Session 1113: Recognition across Borders, II: The Manipulation of Ideas

Wednesday 8 July 2020, 11.15-12.45

Sponsor:Medieval & Early Modern Studies / Institute for Religion & Critical Inquiry, Australian Catholic University, Victoria
Organiser:Christopher Ocker, Graduate Theological Union, Berkeley / San Francisco Theological Seminary
Moderator/Chair:Miri Rubin, School of History, Queen Mary, University of London
Paper 1113-aThe Doctrina Iacobi: Blurring the Border between Jews and Christians at the Beginning of Islam
(Language: English)
Sarah Gador-Whyte, Institute for Religion & Critical Inquiry Australian Catholic University Victoria
Index terms: Byzantine Studies, Hebrew and Jewish Studies, Islamic and Arabic Studies, Religious Life
Paper 1113-bFranciscans on Boundaries between Justice and Injustice: The De informatione principum of Durand of Champagne
(Language: English)
Constant J. Mews, School of Philosophical, Historical & International Studies, Monash University, Victoria
Index terms: Learning (The Classical Inheritance), Philosophy, Political Thought, Politics and Diplomacy
Paper 1113-cStyle versus Substance: Marsilio Ficino's Humanist Theology Reconsidered
(Language: English)
Lana Stephens, Institute for Religion & Critical Inquiry Australian Catholic University Victoria
Index terms: Language and Literature - Latin, Learning (The Classical Inheritance), Philosophy, Theology

Each session of the series combines specialists in different periods, places, sources, and/or groups.

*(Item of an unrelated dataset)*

Computed values

Q: What does DFT-PBEsol give for the (110) surface of InTl2GaSe4 (P2/m) (13.6 Å film)?
A: The mean distance to the nearest neighbour is 2.599 Å, the distance between the film's outermost nuclei is 13.70 Å and the shortest distance between two atoms is 2.366 Å.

This session examines the manipulation of ideological or imagined boundaries to redefine groups and their relationships: Jews, Christians, and the newly emergent community of Islam in the 7th century; the transgression of classical-pagan/biblical-Christian boundaries by Franciscans at the French court at the turn of the 13th to 14th century, when they drew distinctions between justice and injustice; and Ficino's use of treatises, commentaries, and letters to construct a humanist theology posing a unique challenge to orthodoxy.